18D Extension of statutory warranties [3]
(1) A person who is a successor in title to a person entitled to the benefit of a statutory warranty under this Act is entitled to the same rights as the person's predecessor in title in respect of the statutory warranty.
(1A) A person who is a non-contracting owner in relation to a contract to do residential building work on land is entitled (and is taken to have always been entitled) to the same rights as those that a party to the contract has in respect of a statutory warranty.
(1B) Subject to the regulations, a party to a contract has no right to enforce a statutory warranty in proceedings in relation to a deficiency in work or materials if the warranty has already been enforced in relation to that particular deficiency by a non-contracting owner.
(2) This section does not give a successor in title or non-contracting owner of land any right to enforce a statutory warranty in proceedings in relation to a deficiency in work or materials if the warranty has already been enforced in relation to that particular deficiency, except as provided by the regulations.
References below to sections are, unless the context otherwise indicates, references to the Act.
[5]
Building and Construction Security of Payments Act 1999 (NSW)
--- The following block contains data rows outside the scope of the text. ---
DFT results

## HfTi7Zn4N4 in Aem2, dopants far apart
DFT-r2SCAN results
shortest distance between the two Hf atoms: 5.167 Å

## Pt12HfIn7 in P3m1, middle pair
DFT-r2SCAN results
shortest distance between the two Hf atoms: 4.173 Å

## Hf2Zr16Zn3N3 in P-1, dopants far apart
DFT-r2SCAN results
shortest distance between the two Hf atoms: 4.447 Å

Calculated properties

Compound; Space group; Functional; Formation enthalpy [eV atom⁻¹]
NiVTe2; Pmna; r²SCAN+rVV10; -0.4
VLi3Cl6; #5; r²SCAN+U; -1.8
Al2InB28; #1; r2SCAN; 0.0
TiMnTe4; #10; r²SCAN+rVV10; -0.6
TiPd6Cu5; Cmmm; r2SCAN; -0.3
Ba2AgMoO6; C2/m; r2SCAN; -2.2
TlAsClF3; #2; r2SCAN; -1.9
SnCu4Sr2As3; #115; r2SCAN; -0.6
Within RPBE, the (10-14) surface of ordered Hf0.5Zr0.5C in R-3m, #166 is found to have an adsorption energy of N by RPBE of -0.02 eV.
Within PBEsol, monoclinic Nb6C5 in C2/m is found to have a net magnetic moment of 0.00 μB/atom.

At the EV93 level, ordered Zn<sub>0.2</sub>Cd<sub>0.8</sub>S<sub>0.4</sub>Te<sub>0.6</sub> [R3m] shows a m<sub>h</sub>* (harmonic average over directions) of 0.332 m0.

At the PBEsol level, ZrAuGa [F-43m] (remark: doubtful) shows a m<sub>h</sub>* (harmonic average over directions) of 0.272 m0.

At the v2-sregTM level, B<sub>6</sub>NP<sub>5</sub> [Pmm2] shows a m<sub>h</sub>* (harmonic average over directions) of 0.289 m0.

At the WC level, antiperovskite K<sub>3</sub>OBr shows a m<sub>h</sub>* (harmonic average over directions) of 1.212 m0.

At the r2SCAN level, Pb<sub>4</sub>Ta<sub>2</sub>O<sub>9</sub> [P6<sub>3</sub>/m] (remark: doubtful) shows a m<sub>h</sub>* (harmonic average over directions) of 1.150 m0.

According to HSE06, Rb<sub>2</sub>CaCl<sub>2</sub>Br<sub>2</sub> [I4/mmm] (remark: doubtful) has a m<sub>h</sub>* (harmonic average over directions) of 2.249 m0.

According to PBEsol, Al<sub>3</sub>P<sub>2</sub>As [Pmn2<sub>1</sub>] has a m<sub>h</sub>* (harmonic average over directions) of 0.397 m0, an isotropic shear modulus μ (Hill approximation) of 43.63 GPa, a VRH-averaged elastic modulus E of 111.1 GPa, a Hill-averaged Poisson ratio of 0.274 and an estimated Vickers hardness (empirical correlation) of 6.588 GPa.

At the r2SCAN level, KAg<sub>2</sub>PO<sub>4</sub> [I-42m] shows a m<sub>h</sub>* (harmonic average over directions) of 1.140 m0.

According to r2SCAN, MgZn<sub>5</sub>S<sub>5</sub>Se [Cm] has a m<sub>h</sub>* (harmonic average over directions) of 0.449 m0.

At the MS-PBEl level, Al<sub>2</sub>B<sub>4</sub>AsP<sub>5</sub> [Cm] shows a m<sub>h</sub>* (harmonic average over directions) of 0.377 m0.

At the LDA level, ZnSn<sub>3</sub>O<sub>4</sub> [Pmm2] shows a m<sub>h</sub>* (harmonic average over directions) of 0.581 m0.

According to r2SCAN, Fr<sub>2</sub>Tl<sub>3</sub>InCl<sub>6</sub> [Amm2] has a m<sub>h</sub>* (harmonic average over directions) of 0.734 m0.

According to LDA, BaMgC2O6 [R-3] (remark: doubtful) has a m<sub>h</sub>* (harmonic average over directions) of 2.684 m0.

According to r2SCAN, RbCdInI<sub>6</sub> [P312] has a m<sub>h</sub>* (harmonic average over directions) of 1.226 m0.

According to rev-vdW-DF2, Ca2MgS3 [Immm] has a m<sub>h</sub>* (harmonic average over directions) of 0.509 m0.

At the PBEsol level, CsNaCdSe<sub>2</sub> [I-4m2] shows a m<sub>h</sub>* (harmonic average over directions) of 0.459 m0, an isotropic shear modulus μ (Hill approximation) of 12.04 GPa, a VRH-averaged elastic modulus E of 30.45 GPa, a single-crystal elastic constant C11 of 47.70 GPa and a single-crystal elastic constant C12 of 12.31 GPa.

{"formula": "MgPdZn2Ga", "sg": "Cmcm", "xc": "r²SCAN", "reflection dip wavelength λ_dip [nm]": 660, "reflectance R(λ_dip) [%]": 63}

First-principles data

VSbSe3 (Pnma, no. 62) | r²SCAN+rVV10 | total magnetic moment per atom: 0.4 μB per atom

DFT results

formula, space group, case, theory, remark, result
monoclinic Al2GaB2N5, "Cm, #8", shear strain of +3.6% between the [001] and [010] directions, B3LYP, -, calculated Eg (direct) 4.968 eV
orthorhombic Mo3WC4, "Pmm2, #25", -, r2SCAN meta-GGA, -, λ 0.177; electron mean free path at 300 K 22.19 nm
cubic Sn2Ti6O, "Fm-3m, #225", -, SG4, -, calculated bandgap 0.0 eV
monoclinic Co3NCl2I, "Pm, #6", -, rVV10, doubtful, lowest q = 0 optical phonon frequency ν_opt (minus sign if imaginary) 38.20 cm^-1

β′-NbRu(101)/half-Heusler YNiSb(110) interface, coincidence cell 2 | r²SCAN+rVV10 (remark: this method failed a lab check: work of separation) | work of interfacial separation: 2.77 J/m²
Pmc21 ScAlN2(110) [wurtzite (10-10)] on P3221 SiO2(10-11), fit 2 | r²SCAN+rVV10 with HSE06 band edges | VBM of the film relative to the substrate: 2.59 eV | CBM of the film relative to the substrate: -1.07 eV
corundum-type alumina(01−12) with a chromium(110) overlayer | r²SCAN+rVV10 with HSE06 band edges | Schottky barrier Φn: 3.76 eV
hexagonal molybdenum ditelluride (0001)/tetragonal Cu2CdSiTe4(001) interface | r²SCAN+rVV10 | work of interfacial separation: 0.330 J/m² | minimum interfacial distance: 2.64 Å | dipole-induced potential shift at the interface: -0.357 eV
ML bismuth selenide/antimony(0001) interface | r²SCAN+rVV10 with HSE06 band edges (remark: this method failed a lab check: a barrier's change between two contacts, against spectra) | Schottky barrier Φp: 1.67 eV
fcc silver(110)/monoclinic NdCuS2(001) interface | r²SCAN+rVV10 (remark: this method failed a lab check: work of separation) | work of interfacial separation: 0.988 J/m²
Im-3m V(110) on Pnnm PtGe2(110), fit 3 | r²SCAN+rVV10 | work of interfacial separation: 3.34 J/m² | minimum interfacial distance: 2.37 Å | V_CPD: 0.596 eV
fcc thorium(110)/Mn5Si3-type Y5Si3(10-10) interface | r²SCAN+rVV10 | work of interfacial separation: 2.57 J/m² | minimum interfacial distance: 3.01 Å | V_CPD: 0.160 eV
Sc6SeO12 (No. 148) | r²SCAN | work of adhesion at the interface with Ag(001) calculated with the r2SCAN functional: 0.84 J/m² | γ_int with Ag(001) (r2SCAN): 1.13 J/m² | r2SCAN wetting ratio with Ag(001): 0.42
orthorhombic Hf3AlN(021)/tetragonal barium trisulfide (100) interface, coincidence cell 2 | r²SCAN+rVV10 (remark: this method failed a lab check: work of separation) | work of interfacial separation: 3.73 J/m²
R-3m RbHoSe2(0001) on I-42d CuInSe2(110) | r²SCAN+rVV10 | work of interfacial separation: 0.322 J/m² | minimum interfacial distance: 3.35 Å | dipole-induced potential shift at the interface: -2.98 eV
Pnma IrGe(001) on Pca21 HfO2(100) | r²SCAN+rVV10 | minimum interfacial distance: 1.89 Å | dipole-induced potential shift at the interface: 0.128 eV
I4/mmm Pt2Si(100) on P4/mbm KAlF4(102) | r²SCAN+rVV10 (remark: this method failed a lab check: work of separation) | work of interfacial separation: 0.273 J/m²
film of tetragonal bismuth oxyselenide (101) on trigonal SrMg2As2(0001), coincidence cell 2 | r²SCAN+rVV10 with HSE06 band edges | VBM of the film relative to the substrate: -0.771 eV | CBM of the film relative to the substrate: -1.68 eV
orthorhombic platinum silicide (011)/tetragonal germanium dioxide (100) interface | r²SCAN+rVV10 | minimum interfacial distance: 1.66 Å | dipole-induced potential shift at the interface: -1.15 eV
CuGa3P2Se2 (No. 115) | r²SCAN | ΔHf: -0.54 eV/atom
First-principles data

Calculations on RbTmO2 [R-3m] with HSEsol yield a largest local spin magnetic moment μ_spin of 1.943 μ_B. With LDA+U, we obtain for V3SnO8 [P2] a largest local spin magnetic moment μ_spin of 1.065 μ_B. With HSE06, we obtain for Cs₃OsS₄ [I4/mmm, tetragonal] a largest local spin magnetic moment μ_spin of 0.805 μ_B. With LDA, we obtain for TiV3Te8 [R-3m] (spins parallel) a largest local spin magnetic moment μ_spin of 0.297 μ_B, a density of states within about 0.4 eV of the Fermi energy of 0.797 states/eV per atom and a DOS spin polarization near EF of 33.49 %. Calculations on NdPd₂Sn₂ [I4/mmm, tetragonal] (uniaxial ε_[100] = -3%, ε⊥ = 0) with HLE17 yield a largest local spin magnetic moment μ_spin of 3.476 μ_B. With LDA+U+SOC, we obtain for SrEuAu₄Sn₄ [P4mm, tetragonal] a largest local spin magnetic moment μ_spin of 6.718 μ_B and a magnitude of the largest atomic orbital magnetic moment of 0.022 μ_B. Calculations on Li₃NpSe₄ [Fmmm, orthorhombic] with HISS yield a largest local spin magnetic moment μ_spin of 2.690 μ_B. Calculations on CuSiF6 [P-1] (on the lattice of CuGeF6) with PBEsol yield a largest local spin magnetic moment μ_spin of 0.754 μ_B.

thermal ALD of Rh on Rh(111) using sequential pulses of Rh(C2H4)2(acac), O2 and NH3, doses: 10 Pa for 2 s then 100 Pa for 10 s then 100 Pa for 10 s, with 5 s purges, acac: acetylacetonate by a mean-field microkinetic model on rev-vdW-DF2 (worse than guessing on published processes) (remark: this model missed its lab check; depends on steps whose barriers are unknown; the model has no sink for the precursor's carbon, so any that stays limits growth; self-limited growth, with solid C favoured) → net Rh gain per ALD cycle at a substrate temperature of 100 °C 1.4 atoms/nm²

Calculated properties

* Cu$_3$TeSe (P4mm, No. 99), superlattice period 1 + 1: PET-OMat-S (machine-learned potential) ΔE$_f$ -0.1 eV per atom
* Hf$_2$S$_2$TeSe (P3m1, No. 156), superlattice period 4 + 4: PBE+D3(BJ) ΔE$_f$ -1.4 eV per atom
* tungsten ditelluride (WTe$_2$), 2D slab, parallel-stacked bilayer with Te in the hollow position: rev-vdW-DF2 (remark: doubtful) electron affinity χ 3.8 eV
* HfTiGe$_2$Si$_2$ (F222, No. 22), superlattice period 1 + 1: DFT (PBE) average distance between Hf and its 10 nearest neighbours 2.805 Å
* KNaLi$_2$Te$_2$ (Pmma, No. 51), superlattice period 1 + 1: DFT (LDA) directionally averaged hole effective mass (harmonic mean) 0.514 m_0
* indium monotelluride (InTe), 2D slab, bilayer, one layer rotated by 180°, Te directly above In: PBE+D3(BJ) unit-cell parameter a 4.293 Å, nearest-neighbor distance averaged over all atoms 2.815 Å, vertical distance between the top and bottom atoms 14.38 Å, center-to-center interlayer distance 8.788 Å
* PbGePAs (Cm, No. 8): DFT (PBE) (remark: doubtful: it includes the strain energy of another functional's geometry) ΔE$_f$ 0.1 eV per atom
* lead bromide (PbBr$_2$), 2D slab, parallel-stacked bilayer with Br directly above non-interfacial Br: r2SCAN+rVV10 IP 7.2 eV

## Li2YbGeO2S2 in No. 5
r2SCAN results
calculated band gap E_g: 0.46 eV

## Mg(SCN)2·4H2O in No. 14
HSE06 results
calculated band gap E_g: 5.39 eV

The Security of Payment Act provides for a claimant to make a payment claim for a progress payment on the person who, under a construction contract, is or may be liable to make the payment (s 13(1)). A claimant cannot serve more than one payment claim in respect of each reference date under the construction contract (s 13(5)). A reference date in relation to a construction contract is a date determined under the contract as the date on which a progress payment may be made, or if the contract makes no express provision, the last day of the named month on which the construction work was first carried out under the contract, and the last day of each subsequent named month (s 8).
The respondent to a claim may reply by providing a payment schedule, which must indicate the amount of the payment (if any) that the respondent proposes to make (s 14). Where no payment schedule is served, the claimant may recover the unpaid portion of the claimed amount as a debt due in a court of competent jurisdiction, or make an adjudication application in relation to the claim. Where the payment schedule indicates a scheduled amount which the respondent proposes to pay, and the respondent does not pay it, the claimant has the same option with respect to the unpaid portion of the scheduled amount (s 17). It is not uncommon for a respondent to indicate a nil amount.
The adjudication process entails the making of an adjudication application by the claimant and the appointment by an authorised nominating authority of an adjudicator (s 19). The respondent may lodge an adjudication response (s 20). It provides for adjudication procedures (s 21) and for the adjudicator to determine the amount of the progress payment (if any) to be paid by the respondent to the claimant (s 22) and the issue of an adjudication certificate (s 24).
The following are the presently relevant sections of the Security of Payment Act which existed at the time of the Contract:
14 Payment schedules
(1) A person on whom a payment claim is served (the respondent) may reply to the claim by providing a payment schedule to the claimant.
(2) A payment schedule:
(a) must identify the payment claim to which it relates, and
(b) must indicate the amount of the payment (if any) that the respondent proposes to make (the scheduled amount).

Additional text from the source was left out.